(Feb. 6, 2015) School officials took a two-fold approach to a trio of incidents involving Stephen Decatur High School students last week, urging tolerance and respect from students and parents on one hand, while condemning what they saw as the inflammatory coverage by local media on the other.
Coordinator of Public Relations for Worcester County Schools Barbara Witherow, Stephen Decatur High School Principal Thomas Zimmer and Worcester County Superintendent of Schools Gerald Wilson spoke at the Berlin school on Thursday, Jan. 29, each carrying the same message: the incidents were unrelated, race is not an issue at Decatur, and the school is moving on.
Following a pair of fights and an incident on social media involving one or more students posting racially insensitive content, Witherow acknowledged, “in light of the recent events we know that there are parts of the system that did not work.”
“We teach our kids to resolve disputes peacefully, and we know that there were two fights,” Witherow said. “We also teach our children to use social media respectfully and we know that there were some hateful postings.”
The first altercation took place inside the school during dismissal on Wednesday, Jan. 21. On the following day, a half-day, at least two more Decatur students were involved in a fight after school hours at a nearby McDonald’s.
Witherow said she became aware of a racist post on Instagram allegedly involving Decatur students on Friday, Jan. 23.
According to Witherow, administrators at Decatur took immediate action after learning about each incident, dealing with it “head-on.”
“They identified the students, they interviewed the students, they communicated with the parents and they applied consequences,” Witherow said. “That part of the system did work.”
Witherow said administrators collaborated and sent a letter to parents on Jan. 28 in response to the incidents focusing, “about the responsibilities that we all have when there are disputes.”
The letter specifically addressed the role of the bystander.
“What that means [is] the person who is witnessing a fight, for example, or the person who is picking up the cellphone and filming the fight,” Witherow said. “We’re telling kids that behavior is not appropriate. The right behavior is to get help, get the right people involved, or if you see social media that is inappropriate to let people know right away. That’s the right message.”
A part of the system that did not work, Witherow said, was the coverage from a Salisbury newspaper, which published student photographs and videos of the two fights.
“While we’re telling our kids that they should be acting responsibly and getting help when there’s a situation, the Daily Times chose to post both videos on the website, and, in addition, in the paper this morning they published photographs of students, including a close-up picture of the victim,” Witherow said.

+--

ACTION ITEM
Use the article on the Stephen Decatur High School incidents to answer these questions.
(a) Where did the fight on the day after January 21 take place?
(b) On what date did Witherow say she became aware of the Instagram post?
(c) Whose role did the letter to parents specifically address?

+--

Approximate values: calculated results with some random noise added.

Our approximate HSE06+SOC estimate of the shift of the electron barrier for the Si/amorphous Zr0.50Si0.50 interface (sample 2) with P in place of Si at site 2 of layer 2 (neighboring atoms: 1 Zr and 4 Si) is about -0.2 eV.
Entry for the Si/amorphous Ti0.50Si0.50 interface (sample 11) with Sb in place of Si at site 1 of layer 2 (neighboring atoms: 1 Ti and 4 Si): approximate r2SCAN (VASP, relaxed) segregation energy from the bulk = about -0.7 eV.
If you need the work of separation for nickel(001)/sinoite-type disilicon dinitride oxide (010) (remark: this method failed its lab check), approximate r2SCAN+rVV10 gives 2.29 J/m².
We report the approximate DFT (r2SCAN) energy relative to the main interface site (as an interstitial, in the interface) for H as an interstitial at the interface of Si0.75Ge0.25 on Si(110) (1.19×10¹⁴ per cm²) (remark: the alloy is an ordered stand-in) as 0.02 eV.
Using approximate hybrid DFT (HSE06), we find that the top of the highest hop in which the guest moves for diffusion of Al-site In via Al vacancies in corundum aluminum oxide (R-3c, #167, 3- charge state) is about 3.0 eV.
Evaluating the electron barrier for a film of molybdenum phosphide (0001) on zinc selenide (110) (remark: this method failed a lab check: a barrier's change between two metals on one substrate) with approximate r2SCAN+rVV10 with HSE06 band edges gives 0.75 eV.
In the approximate DFT (r2SCAN) description of Ta migration by the interstitial mechanism in HfO2 (Pca21, polar orthorhombic, charge +5), the upper bound on the migration barrier (within the (0 1 0) plane) is about 2.76 eV.
We report the approximate r2SCAN+rVV10 with HSE06 band edges hole barrier from the lower sheet into the upper for WTeS on PdSe2 (remark: this method failed a lab check: barrier for holes) as about 0.40 eV.
[approximate hybrid DFT (HSE06)] The segregation energy (from the interior of Si) for B in place of Ge or Si at the interface of Si0.75Ge0.25 on Si(001) (1.69×10¹⁴ per cm²) (remark: the alloy is an ordered stand-in) is -0.10 eV.
Note on diffusion of O-site F via O vacancies in rhombohedral LAO (R-3c, #167, 1+ charge state) (remark: At the highest saddle the closed shell isn't the lowest electronic state): migration barrier (in all three dimensions) with approximate DFT (r2SCAN) is 3.43 eV.
For the Se-for-Ge substitution at plane 4, site 1 (4-fold coordinated by Ge) in a-Ti0.50Ge0.50-on-Ge contact sample 1, the approximate r2SCAN (VASP, relaxed, k points: 4) segregation energy from the bulk is -0.62 eV.
Based on approximate DFT (r2SCAN), the segregation energy (from the interior of Al0.5Ga0.5As) for substitutional In on the Al or Ga site at the Al0.5Ga0.5As/GaAs(001) heterointerface (0.78×10¹⁴ atoms/cm²) is estimated at 0.04 eV.
The table lists the approximate hybrid DFT (HSE06) transition level above valence band (+1/-1) for B_Be in wurtzite beryllia (P63mc, #186) as 7.04 eV.
The approximate DFT (r2SCAN) result for the free energy of segregation to grain boundaries of cobalt in molybdenum at 700 K is -1.00 eV.
The short answer is that the approximate DFT (r2SCAN) migration barrier (along [1 0 1]) for Fe_i diffusion in monoclinic zirconium dioxide (P21/c, #14, 3+ charge state, unpaired electrons: 3) (remark: If the spin changes on the way, to 5 unpaired electrons, the barrier in r2SCAN could be as low as 2.87 eV; If the spin changes on the way, to 5 unpaired electrons, the barrier in HSE06 could be as low as 2.59 eV) is 3.11 eV.
Approximate r2SCAN+rVV10 with HSE06 band edges puts the electron barrier from the lower sheet into the upper for the 2D heterostructure germanium selenide/zirconium nitride iodide at about 1.6 eV.
For reference, the approximate DFT (r2SCAN) migration barrier (along [0 0 1]) for Zn_i diffusion in zircon-type hafnium orthosilicate (I41/amd, #141, 2+ charge state) is 0.11 eV.
For reference, the approximate hybrid DFT (HSE06) transition level above valence band (0/-1) for the Se_Si–Ga_Si pair in silicon-I (remark: at or just beyond a band edge in HSE06) is 1.15 eV.
Rough figures, taken from calculations and perturbed at random

Task: estimate the approximate HSE06 result for the Sr_Hf-Ti_Hf pair in Hf0.5Zr0.5O2 in hafnia's polar orthorhombic form, with Hf and Zr in alternate (001) planes (remark: the host may rearrange around Sr_Hf–Ti_Hf(0)).
Answer: binding energy associated with Sr_Hf(0) + Ti_Hf(0) → Sr_Hf–Ti_Hf(0) 0.03 eV

Task: estimate the approximate HSE06 result for a nearest-neighbor pair of the O vacancy and an Al_Ge substitution in alpha-quartz GeO2 (P3121).
Answer: binding energy with pair and constituents neutral 2.08 eV

Task: estimate the approximate HSE06 result for substitutional Sb on the Si site directly beside a single Al atom replacing Si in silicon.
Answer: pair binding energy (Al_Si(-1) + Sb_Si(+1) → Al_Si–Sb_Si(0)) 0.78 eV

Task: estimate the approximate HSE06 result for the P_C substitutional defect as a nearest neighbour of substitutional Cl on the C site in 4H-SiC.
Answer: neutral binding energy 0.79 eV

Task: estimate the approximate HSE06 result for Al substituting for Hf and one Ta atom in place of a host Hf atom on neighbouring sites in ferroelectric orthorhombic HfO2 (remark: the host may rearrange around Al_Hf(+1)).
Answer: binding energy of the pair in charge state +2 0.03 eV

Task: estimate the approximate HSE06 result for N at a site normally held by O in the first coordination shell of a vacancy on the O sublattice in β-Ga2O3.
Answer: charge-conserving binding energy for N_O(0) + v_O(+2) → N_O–v_O(+2) 0.53 eV

Task: estimate the approximate HSE06 result for C on O's site next to Ge on In's site in bixbyite In2O3.
Answer: charge-neutral pair binding energy 1.53 eV

Q: What does approximate HSE06 give for the B_Al-C_N pair in wurtzite AlN (remark: B_Al–C_N(+5) has rearranged away from the named sites; B_Al–C_N(+5) may not be converged; C_N(+4) may not be converged)?
A: The energy released by the reaction B_Al(+1) + C_N(+4) → B_Al–C_N(+5) is 2.96 eV.

Task: estimate the approximate HSE06 result for a complex of substitutional F on the O site and the B-on-Be substitution at nearest-neighbour separation in wurtzite BeO (remark: B_Be–F_O(-4) can rearrange into a lower defect; B_Be–F_O(-4) may not be converged; B_Be–F_O can rearrange into a lower defect).
Answer: energy released by the reaction B_Be(-3) + F_O(-1) → B_Be–F_O(-4) 2.43 eV

Q: What does approximate HSE06 give for the B_Si-N_O pair in α-quartz SiO2?
A: The binding energy (positive if they attract) (between neutral defects) is 1.87 eV.

Q: What does approximate HSE06 give for a H_i interstitial beside aluminum replacing a lanthanum atom in hexagonal La2O3?
A: The binding energy (Fermi level at the conduction band's bottom) is -0.13 eV.

Q: What does approximate HSE06 give for a complex of one Ge atom in place of a host Zr atom and Ta on the Zr sublattice at nearest-neighbour separation in baddeleyite (ZrO2) (remark: some electrons of Ge_Zr–Ta_Zr(-2) may be the host's own)?
A: The stabilization energy of the pair in Ge_Zr(-2) + Ta_Zr(0) → Ge_Zr–Ta_Zr(-2) is 0.31 eV.

Q: What does approximate HSE06 give for Y replacing an Al atom beside substitutional N on the O sublattice in α-Al2O3 (R-3c)?
A: The neutral binding energy is 0.39 eV.

Q: What does approximate HSE06 give for the Cl_O substitutional defect next to substitutional In on the Zn site in wurtzite ZnO?
A: The association energy for Cl_O(+1) + In_Zn(+1) → Cl_O–In_Zn(+2) is -0.37 eV.

Task: estimate the approximate HSE06 result for a nearest-neighbor pair of a missing P atom and S in place of one P atom in zinc-blende InP (remark: the host may rearrange around S_P–v_P(0)).
Answer: binding energy with the Fermi level at the conduction band's bottom 0.63 eV

Task: estimate the approximate HSE06 result for the 1NN complex of O on the S sublattice with a single Re atom replacing Mo in bulk 2H-MoS2 (remark: the donor level of Re_Mo is probably too deep).
Answer: energy lowering upon pairing, O_S(0) + Re_Mo(0) → O_S–Re_Mo(0) -0.06 eV

Q: What does approximate HSE06 give for one Si atom in place of a host Sb atom with a single Be atom replacing Ga as its nearest neighbour in zinc-blende GaSb?
A: The equilibrium binding energy at mid-gap is -0.48 eV.

Q: What does approximate HSE06 give for N on C's site next to S on C's site in diamond?
A: The binding energy (positive if they attract) (N_C(0) + S_C(+1) → N_C–S_C(+1)) is 3.52 eV.

Task: estimate the approximate HSE06 result for the nearest-neighbour configuration of the Be_B substitutional defect and a vacancy left by a missing N atom in cubic BN (remark: Be_B–v_N(-2) has rearranged away from the named sites; v_N can rearrange into a lower defect).
Answer: binding energy (positive if they attract) (Be_B(-1) + v_N(-1) → Be_B–v_N(-2)) -0.32 eV

Q: What does approximate HSE06 give for the Si-on-As substitution next to Be occupying one B site in cubic BAs (F-43m)?
A: The binding energy of the complex formed via Be_B(-1) + Si_As(-1) → Be_B–Si_As(-2) is -1.62 eV.

Task: estimate the approximate HSE06 result for the first-neighbour pair formed by Cd on the Ga sublattice and In at a site normally held by Ga in wurtzite GaN.
Answer: defect-pair binding energy for Cd_Ga(-1) + In_Ga(0) → Cd_Ga–In_Ga(-1) -0.27 eV

Q: What does approximate HSE06 give for a complex of one H atom in an interstitial position and a single N atom replacing O at nearest-neighbour separation in hafnon, HfSiO4 (remark: N_O–H_i(+6) may not be converged; the host may rearrange around N_O–H_i(+6); N_O(+5) may not be converged; the host may rearrange around N_O(+5))?
A: The binding energy (positive if they attract) (N_O(+5) + H_i(+1) → N_O–H_i(+6)) is -1.18 eV.

Task: estimate the approximate HSE06 result for Ge on the Si site beside a C_Si substitution in beta-Si3N4.
Answer: binding energy for all-neutral constituents 0.14 eV

Q: What does approximate HSE06 give for a complex of the Nb-on-Sn substitution and one Al atom in place of a host Sn atom at nearest-neighbour separation in rutile SnO2 (P42/mnm)?
A: The binding energy of the +1 complex is 0.37 eV.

+--

SOLUTION
(a) It took place at a nearby McDonald's.
(b) She said she became aware of it on Friday, January 23.
(c) It specifically addressed the role of the bystander.